Alas I’m forty by Nick Nicholas on Opɯdʒɯlɯklɑr In Exile

και από τσι χάρες τση ζωής τσι πλια όμορφες θα πάρω,
να αφήσω αποδιαλέουρα στον κερατά το Χάρο.

I’ll sample all the best life has to give.
The leftovers—that bastard Death can have.

Do some people still have old Latin names and surnames?

Translating your surname into Latin was in fashion in the 16th through 18th centuries for many Germans and Swedes; Linnaeus (von Linné), for example, or Neander (as in Neanderthal; Neumann).

EDIT: Philip Newton points out Neander is Greek. True dat. OK, try Faber (surname), Latin for “Smith”. Or Schmidt.

Sometimes, it has stuck around. I’m assuming Oscar Pistorius is also an instance of Afrikaaners doing this.

See Why are some old German surnames Latin?

I can think of other examples of Latin surnames in Germany, such as Michael Praetorius. There was even a good footballer in the 80’s named Holger Hieronymus.

Do Greeks write in cursive? Is there a cursive way to write Greek?

Nick Nicholas’ answer to Does an equivalent of cursive exist in other alphabets?

Greek: there was a cursive modelled after Western cursive in the 19th/20th century. It fell out of use long before computers (I was never taught it in school); I have seen it in letters from the 50s.

The main differences to what you might expect: kappa looking like a <u>; pi as an omega with a loop (ϖ); tau as a tall slash; psi looking like a <y>.

Could Esperanto seriously become the lingua franca?

A2A by Rahul. Ah, Rahul. This hurts. Nick Nicholas’ answer to What is it like to be a kabeinto? What was it like to leave Esperantujo?

But, you asked.

The lingua franca? Of course not, not any more. There might have been a brief window with the League of Nations, maybe even the UN, but that’s long gone.

It’s a lingua franca, but as the Rauma school (Raumism) have taken to calling it, it’s really more a self-selected diaspora language by now.

Let me turn this on its head though.
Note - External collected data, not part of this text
Computed values

compound; symmetry; system; experiment; theory; remark; result
zinc-blende InP; F-43m; at 2 GPa; "InP (F-43m) at ambient pressure: Young's modulus 86 GPa, C11 101.1 GPa (298 K); InP (zincblende, F-43m) at ambient pressure: hole mass 0.6 m_e, shear modulus 36.5 GPa (isotropic polycrystal average), C12 58 GPa"; LDA; -; "hole mass (harmonic mean over directions) 0.132 m_e; shear modulus (Hill average) 33.64 GPa; Young's modulus (Hill average) 88.50 GPa; elastic constant C11 108.3 GPa; elastic constant C12 65.77 GPa"
ordered CuIn0.5Al0.5O2; R-3m; -; -; LDA; doubtful; hole mass (harmonic mean over directions) 1.285 m_e
O3-RhNaO2; -; -4.5% biaxial strain in the (0001) plane, other dimensions held; -; WC; -; "hole mass (harmonic mean over directions) 2.841 m_e; energy relative to the unstrained cell 54.92 meV/atom; mean in-plane stress, positive in tension -19.70 GPa"
B2SbP; P-4m2; -; -; MS2; -; "hole mass (harmonic mean over directions) 0.265 m_e; energy of mixing from BP and BSb in the F-43m structure 143.2 meV/atom"
AlInO3; R3m; -; -; PW91; doubtful; hole mass (harmonic mean over directions) 1.532 m_e
hexagonal CdSe; -; -2% biaxial strain in the (0001) plane; unstrained CdSe (P63mc): hole mass 0.6 m_e (density-of-states); PBEsol; -; "hole mass (harmonic mean over directions) 0.147 m_e; energy relative to the unstrained cell 6.151 meV/atom; mean in-plane stress, positive in tension -1.717 GPa"
zinc-blende BP; -; -; -; LDA; -; hole mass (harmonic mean over directions) 0.286 m_e
TiSiC2; P3m1; -; -; MS2; -; hole mass (harmonic mean over directions) 0.418 m_e
zinc-blende AlAs; F-43m; -; shear modulus 42.4 GPa, Young's modulus 116 GPa, C11 119.9 GPa (zincblende), C12 57 GPa, C44 59.5 GPa (zinc blende, 300 K); PBEsol; -; "hole mass (harmonic mean over directions) 0.230 m_e; shear modulus (Hill average) 39.41 GPa; Young's modulus (Hill average) 100.1 GPa; elastic constant C11 107.8 GPa; elastic constant C12 54.60 GPa; elastic constant C44 51.27 GPa"
AlYN2; P3m1; +3% biaxial strain in the (0001) plane, other dimensions held; -; LDA; doubtful; hole mass (harmonic mean over directions) 2.325 m_e
C; Fd-3m; +0.8% biaxial strain in the (001) plane; unstrained C (diamond, Fd-3m): hole mass 1.1 m_e (300 K); PBE; -; "hole mass (harmonic mean over directions) 0.341 m_e; energy relative to the unstrained cell 2.564 meV/atom; mean in-plane stress, positive in tension 8.882 GPa"
YRbS2; R-3m; -; -; PBEsol; -; "hole mass (harmonic mean over directions) 0.540 m_e; shear modulus (Hill average) 28.84 GPa; Young's modulus (Hill average) 71.71 GPa; elastic constant C11 90.31 GPa; elastic constant C12 24.88 GPa"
{"formula": "Ir2PbGe", "sg": "Pmc21", "xc": "r2SCAN-L", "remark": "doubtful: it includes the strain energy of another functional's geometry", "energy of mixing from IrGe and IrPb in the Pnma structure [meV/atom]": 123.5}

RbC8 [Fddd] by AM05 → longitudinal sound speed 8.80 km s⁻¹, shear wave velocity 5.27 km s⁻¹, T_Debye 349 K [observed: Debye temperature 361.9 K (calorimetric, low-temperature calorimetry)]
C14 Os2Sc by PBEsol → volume 16.3 Å³/atom
hexagonal GaPtMn by LAK → lattice parameter a 4.380 Å, lattice constant c 5.708 Å [observed: a = 4.334, c = 5.583 Å (single crystal, 300 K, single-crystal X-ray diffraction)]
CuBiOSe [P4/nmm], at the r2SCAN geometry by CAM-B3LYP → theoretical min. direct gap 3.69 eV
ferrosilite (FeSiO3) [Pbca] by r2SCAN+D3 (remark: D3 may have made this false) → lattice parameter a 5.223 Å, b 18.487 Å, lattice constant c 8.997 Å [observed: a = 5.237, b = 18.418, c = 9.078 Å (297 K, diffraction, on the paper's own axes)]
szomolnokite (FeSO4·H2O) [C2/c] by LDA → elastic constant C33 78.5 GPa, elastic constant C44 29.9 GPa, elastic constant C66 24.0 GPa
alpha-CoI2 [P-3m1] by rVV10 → volume 28.7 Å³/atom
cyanospinel K2ZnC4N4 by PBE0 → theoretical min. direct gap 8.72 eV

compound, symmetry, system, theory, remark, average DOS within approximately ±0.2 eV of the Fermi level [states/eV per atom]
InPdMg3, No. 12, "(100) facet, 10.2 Å film", SCAN+rVV10, doubtful, 0.368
At the r²SCAN+rVV10 level, RbAuF6 (space group R-3) shows a magnetic moment of 0.00 μB per atom. At the r²SCAN+U+rVV10 level, Mg₂NiReO₆ (space group R3) shows a formation energy of -2.15 eV per atom. According to DFT (r2SCAN), Ni3FeS4 (space group P-3m1) has a volume of 14.3 Å³ per atom. At the DFT (r2SCAN) level, CdInBr₃ (space group Cmcm) shows an electronic permittivity by r2SCAN of 4.94. At the DFT (r2SCAN) level, C15 GdAl₂ shows a shear modulus of 68 GPa and a Young's modulus of 161 GPa. According to diffusion Monte Carlo on cohesion (with LDA's fixed nodes, against r²SCAN), CsICl₂ (space group R3̄m) has a correction by diffusion Monte Carlo to the cohesive energy of 0.04 eV per atom. At the hybrid DFT (HSE06) level, BaCdOS (space group Cmcm) shows a calculated band gap of 2.78 eV. At the DFT (r2SCAN) level, Ba₂BN₂H₃ (space group Cm) shows a magnetic moment of 0.00 μB per atom.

When the Delegation for the Adoption of an International Auxiliary Language met in 1907 to decide which the right auxiliary language would be, Zamenhof was prepared to go along with what they decided. He was on the record more than once saying that he was not an Esperanto chauvinist: he was in it for an international language to enable peace in the world, and he didn’t mind whose language it was.

But the rank and file didn’t go along with that—especially once de Beaufront’s double cross was found out. And really, the only way Esperanto would be adopted as the lingua franca now, is if some group like the Delegation was able to impose it on a One World Government, and they’d certainly want to make that conditional on a bucket of reforms and tweaks.

Esperantists are now Esperanto chauvinists, because we’re involved in the language not so much for Zamenhof’s dream of a world language, but for the reality of the culture that has grown around the language. I wouldn’t give up the Esperanto as I know it, in exchange for an Esperanto Mark #2 being the lingua franca. I’m curious how many would.

By which languages was your native language influenced the most?

Modern Greek?

In terms of vocabulary, Italian (including Venetian), but not by much; toss-up between Italian and Turkish. Then Latin, then French, then English.

In terms of grammar, any significant influence was through the Balkan Sprachbund. A lot of the Sprachbund features originated in Greek (and we can tell through the history of Greek and Old Church Slavonic); but not all of it. It’s very hard to disentangle Albanian and Macedonian–Bulgarian as influences, so I won’t.

Are the characters in “reality” TV shows usually all real people, or are actors frequently used?

They are indeed real people, who interview for the privilege, rather than professional actors. The whole point, after all, is that “real people” are cheaper.

That doesn’t necessarily mean they are media innocents, of course, and I’m quite happy when I find they are not. There are people who have done repeat appearances in various reality shows. There are also bizarre outbursts of outrage in Australia, when participants on The Bachelor or Married At First Sight or The Block turn out to have been strippers or to have acted in ads. I’m actually relieved the latest Bachelorette in Australia was a former news anchor.